Core Dispute: Plaintiff alleges that Defendant’s conversational artificial intelligence and automatic speech recognition platform infringes eight patents related to speech recognition, interactive voice response systems, and multi-lingual processing.
Technical Context: The technology at issue is automated speech recognition (ASR) and natural language understanding (NLU) used in enterprise-grade conversational interactive voice response (IVR) platforms, a key technology for automating customer service interactions.
Key Procedural History: The complaint alleges a complex history between the parties, beginning with a reseller agreement in 2002 that Plaintiff terminated effective January 2014. Plaintiff alleges that Defendant, both before and after the termination, illicitly recorded live customer calls and downloaded Plaintiff’s proprietary software to develop its own competing ASR engine.
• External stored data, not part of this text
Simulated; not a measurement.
{"formula": "YIrSbO", "space_group": "P4/nmm", "property": "plasma frequency and Fermi velocity", "method": {"name": "r²SCAN", "program": "The DFT code and BoltzTraP2 26.3.1", "known_error": "In our tests on 28 metals, its plasma frequencies missed the measured ones by 13% in the median and were mostly too high, most of all in the magnets Fe and FeSn, at 1.7 and 2.6 times the measured."}, "notes": ["BoltzTraP2 interpolated the bands from 354 irreducible k-points. The sums over the Fermi surface are at 300 K, without spin–orbit coupling. The plasma frequency is Drude's, unscreened. All electrons are taken to have one mean free path λ, which isn't calculated. Correlations that make electrons heavier are left out."], "structure": {"origin_choice": 2, "cell": {"a": 4.107, "c": 8.704}, "sites": [["Y", "2c", 0.25, 0.25, 0.3844], ["Ir", "2a", 0.75, 0.25, 0], ["Sb", "2c", 0.25, 0.25, 0.8181], ["O", "2b", 0.75, 0.25, 0.5]], "relaxed_in": "r²SCAN", "starting_structure": "a guess, made by putting other elements into a known structure and scaling its cell"}, "values": {"plasma_frequency_eV": 3.27, "rms_fermi_velocity_1e5_m_per_s": 4.92, "resistivity_times_mean_free_path_1e-16_ohm_m2": 23.7, "lowest_plasma_frequency_eV": 0.98, "highest_plasma_frequency_eV": 3.94, "resistivity_times_mean_free_path_along_best_axis_1e-16_ohm_m2": 16.4, "resistivity_times_mean_free_path_along_worst_axis_1e-16_ohm_m2": 218}, "ground_state": {"method": "r²SCAN", "program": "dft", "energy_above_hull_meV_per_atom": 154, "magnetic_order": "none"}, "notes_on_the_results": {"notes": ["The plasma frequency is 3.94 eV in the ab plane and 0.98 along c, with a root mean square of 3.27. On their own k-mesh, these sums have 0.31 states per eV and atom at the Fermi level.", "The resistivity times λ is 16.4 × 10⁻¹⁶ Ω m² in the ab plane and 218 along c, with a harmonic mean of 23.7."]}, "run_times": {"this_property": ["r²SCAN single point with band energies, 2 runs (8 atoms, 294 k-points): 14 s (bands at 60 k-points) and 22 s (bands at 147 k-points) on 4 vCPUs (Intel Xeon).", "r²SCAN single point with band energies, 3 runs (8 atoms, 294 k-points): from 10 s (bands at 320 k-points) to 15 s (bands at 354 k-points) on 16 vCPUs (Intel Xeon), summing to 37 s.", "BoltzTraP2, band interpolation and Boltzmann transport, 3 runs (8 atoms, 2 bands): from 3 s (60 irreducible k-points) to 3 s (354 irreducible k-points) on 4 vCPUs (Intel Xeon), summing to 9 s.", "Together these used 13 vCPU-minutes."]}}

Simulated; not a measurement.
{"formula": "Zr2Fe7", "space_group": "C2/m", "property": "magnetic ground state among collinear orders", "method": {"name": "r²SCAN", "program": "dft", "known_error": "On metals of V to Ni other than oxides and halides in our tests, it told rightly whether a magnet has a net moment or is an antiferromagnet in 82 of 96, made strong magnets' net moments 14% too large on average, and gave moments to 13 of 22 that have no magnetic order. Its competing phases and elements may have used any of our builds. Put on one zero, their energies agreed within 0.13 meV per atom in nine of ten, but about one magnetic run in fifty ended in another state."}, "notes": ["The moments are spins alone, and a site's is that within a sphere whose radius is about 0.4 of its atom's shortest bond.", "A label such as Fe1 counts that element's sites, in the structure's order.", "Moments that are too large can reverse the polarisation's sign, as they do in iron.", "r²SCAN puts the magnetic metals Cr, Fe and Co too low in energy beside many of their compounds, so one that has been made can seem unstable, most of all where that element is among its competing phases.", "In our tests r²SCAN made most magnetic metals' net moments too large, a few by over half. A weak moment can be several times too large, and even a large one may not be real."], "caution": "Some of these results are doubtful; see the notes after them.", "structure": {"cell": {"a": 4.852, "b": 8.47, "c": 6.359, "beta": 105.22}, "sites": [["Zr", "4i", 0.4095, 0, 0.7403], ["Fe", "2a", 0, 0, 0], ["Fe", "4e", 0.25, 0.25, 0], ["Fe", "8j", 0.1186, 0.1666, 0.345]], "relaxed_in": "r²SCAN", "starting_structure": "a calculated one, made by putting other elements into a structure from the Materials Project or the Crystallography Open Database and relaxing it with the learned potential PET-OMat"}, "values": {"magnetic_order": "ferrimagnetic", "kind_of_order_is_decided_in_this_method": true, "net_moment_μB_per_formula_unit": 15.57, "magnetisation_T": 1.44, "site_moments_μB": {"Zr": -0.58, "Fe1": 2.48, "Fe2": 2.51, "Fe3": 2.75}, "spin_polarisation_at_fermi_level_percent": -16, "list_of_orders": [{"order": "parallel spins on Fe1, Fe2 and Fe3 with Zr opposed", "energy_meV_per_magnetic_atom": 0}, {"order": "spins opposed in none of the Fe2–Fe2 pairs at 2.43 Å, all of the Fe3–Fe3 pairs at 2.49 Å, all at 2.53 Å and none of the Fe2–Fe3 pairs at 2.54 Å", "energy_meV_per_magnetic_atom": 82}, {"order": "spins opposed in none of the Fe2–Fe2 pairs at 2.43 Å, none of the Fe3–Fe3 pairs at 2.49 Å, none at 2.53 Å and all of the Fe2–Fe3 pairs at 2.54 Å", "energy_meV_per_magnetic_atom": 230}, {"order": "spins opposed in all of the Fe2–Fe2 pairs at 2.43 Å, none of the Fe3–Fe3 pairs at 2.49 Å, all at 2.53 Å and half of the Fe2–Fe3 pairs at 2.54 Å", "energy_meV_per_magnetic_atom": 343}]}, "ground_state": {"method": "r²SCAN", "program": "dft", "energy_above_hull_meV_per_atom": 29}, "notes_on_the_results": {"notes": ["By their coarse meshes of k-points, the list's energies can be several meV off.", "The polarisation is averaged over about 0.1 eV, and is negative since it favours the minority spin.", "This is the lowest state found from 15 collinear starts. The list's distances and energies, per Fe, are from rougher runs with fewer k-points, on the structure relaxed from parallel spins. With the two compared states relaxed and with the full k-points, the best other state whose large spins aren't parallel lies 73 meV per Fe higher. The list leaves out further states, from +274 up."]}}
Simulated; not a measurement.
{"formula": "Sc3Pd4Cu", "space_group": "R-3m", "property": "orbital make-up of the electronic states", "method": {"name": "r²SCAN, with Löwdin's projections of the states", "program": "our DFT code", "known_error": "In our tests on 61 crystals, our DFT code and VASP agreed within 0.05 eV on a centre and 1 point on a share nine times in ten, but another choice of orbitals often changes a share by 10 to 60% of itself, and typically moves a centre by 0.1 eV, or by 0.3 for an early metal's d and 0.7 for a metal's p."}, "notes": ["Our DFT code projects the states on free atoms' orbitals, made orthogonal by Löwdin's method, and our own script averages over energy, so counts and shares are approximate.", "A shell's centre is the mean energy of the middle 80% of its filled states, over all its element's atoms, and its marks are the means around their 10% and 90% points. Its count includes its share of the bonds, so a formally empty shell has one too.", "Energies are from the Fermi level, and states are counted down to −12 eV, or −17 for Sc 3d. A shell may have gaps between its marks, so its centre is a mean and needn't be a level. Weight in a distant band can pull a mark far out, and the centre too.", "Densities of states are of both spins, and are converged to about 5%, except beside narrow peaks and in dips. Those at the Fermi level are averaged over about 0.1 eV, so beside a steep edge they take in its tail.", "The rest of the states lies in shells that aren't named, such as most elements' outer s, or in no orbital, as between the atoms. Most metals' empty p shells aren't projected on, so their neighbours' counts and shares take in part of that weight.", "The d shell of Sc is wide enough to take in part of the neighbours' states, so its weight in the filled states and at the Fermi level can be too high."], "structure": {"cell": {"a": 4.556, "c": 22.16}, "sites": [["Sc", "3a", 0, 0, 0], ["Sc", "6c", 0, 0, 0.2412], ["Pd", "6c", 0, 0, 0.121], ["Pd", "6c", 0, 0, 0.3755], ["Cu", "3b", 0, 0, 0.5]], "relaxed_in": "r²SCAN", "starting_structure": "a calculated one from the Alexandria database"}, "values": {"filled_shells": {"Sc 3d": {"electrons_per_atom": 1.7, "centre_eV": -2.71, "lower_mark_eV": -4.8, "upper_mark_eV": -0.3}, "Pd 4d": {"electrons_per_atom": 9.3, "centre_eV": -3.67, "lower_mark_eV": -4.7, "upper_mark_eV": -2.3}, "Cu 3d": {"electrons_per_atom": 9.8, "centre_eV": -2.53, "lower_mark_eV": -4.0, "upper_mark_eV": -1.9}}, "states_at_the_fermi_level_per_eV_per_atom": 0.61, "mean_states_per_eV_per_atom_in_ranges_from_the_fermi_level": {"−1.5 to 0 eV": 0.4, "−0.3 to 0 eV": 0.56, "0 to 0.3 eV": 0.61, "0 to 1.5 eV": 0.79}, "shares_at_the_fermi_level_percent": {"Sc 3d": 51, "Pd 4d": 15, "Cu 3d": 3, "the rest": 31}, "states_at_the_fermi_level_per_eV_per_atom_of_its_element": {"Sc 3d": 0.83, "Pd 4d": 0.19, "Cu 3d": 0.13}}, "ground_state": {"method": "r²SCAN", "program": "our DFT code", "energy_above_hull_meV_per_atom": 52, "magnetic_order": "none"}, "notes_on_the_results": {"notes": ["Within 1.5 eV of the Fermi level the density of states, per eV and atom and averaged over about 0.1 eV, is highest (1.13) at +1.35 eV. Within 1.5 eV of the Fermi level it is lowest (0.27) at −1.25 eV."]}, "run_times": {"this_property": ["Our DFT code, r²SCAN single point with density of states (8 atoms, 9×9×9 k-mesh, 17×17×17 k-mesh for the density of states): 26 s on 16 vCPUs (AMD EPYC)."]}}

The complaint notes ongoing litigation between the parties in other jurisdictions and states that Plaintiff provided Defendant with notice of certain asserted patents as early as October 2018.

Case Timeline

Date	Event
1999-05-13	’905 Patent Priority Date
2000-11-14	’925 Patent Priority Date
2002-06-12	Nuance predecessor and Omilia enter into Value Added Reseller Agreement
2002-11-04	’688 Patent Priority Date
2006-02-14	’925 Patent Issue Date
2006-04-27	’993 Patent Priority Date
2006-12-12	’688 Patent Issue Date
2006-12-19	’839 Patent Priority Date
2007-03-23	’532 Patent Priority Date
2009-01-07	’804 Patent Priority Date
2009-03-17	’905 Patent Issue Date
2009-06-24	’534 Patent Priority Date
2011-09-27	’839 Patent Issue Date
2013-02-19	’804 Patent Issue Date
2013-08-27	’534 Patent Issue Date
2013-09-10	’993 Patent Issue Date
2013-10-30	Nuance provides notice of termination of the 2011 Partner Agreement
2014-01-31	Termination of 2011 Partner Agreement becomes effective
2014-12-09	’532 Patent Issue Date
2015-01-01	Omilia enters the North American market
2016-01-01	Omilia deploys Conversational Virtual Agent solution for Royal Bank of Canada
2018-10-09	Nuance sends letter to Omilia identifying the ’905, ’993, and ’804 Patents
2020-06-08	Complaint Filing Date

II. Technology and Patent(s)-in-Suit Analysis

U.S. Patent No. 7,505,905 - "In-the-field adaptation of a large vocabulary automatic speech recognizer (ASR)"

The Invention Explained

Problem Addressed: The patent addresses the difficulty, expense, and time required to adapt a general-purpose, speaker-independent ASR engine to a specific environment or application, a process that traditionally required extensive, human-supervised tuning (Compl. ¶48; ’905 Patent, col. 1:10-20).
The Patented Solution: The invention provides a method for automated, "in-the-field" adaptation of an ASR engine without human supervision. The system receives live speech data in its deployed environment and uses the recognizer's own (imperfect) output to select and apply adaptation algorithms, which retune the engine's models to improve accuracy for application-specific features like dialects or channel noise. The improved engine is then redeployed in the target environment (’905 Patent, Abstract; col. 2:5-21).
Technical Importance: This automated adaptation technique was designed to make it more practical and economical to customize ASR systems for diverse real-world applications, a critical step for commercial viability (’905 Patent, col. 2:10-14).

Key Claims at a Glance

The complaint asserts at least independent Claim 1, a method claim (Compl. ¶71).
The essential elements of Claim 1 include:
- deploying the speech recognizer in an environment to receive live input data;
- receiving the live input data and an original speech signal;
- without supervision, selecting at least one adaptation algorithm from a plurality of adaptation algorithms;
- applying the algorithm to the live input data to improve at least one application-specific feature for recognition accuracy; and
- redeploying the adapted speech recognizer in the target environment.
The complaint reserves the right to assert additional claims (Compl. ¶70).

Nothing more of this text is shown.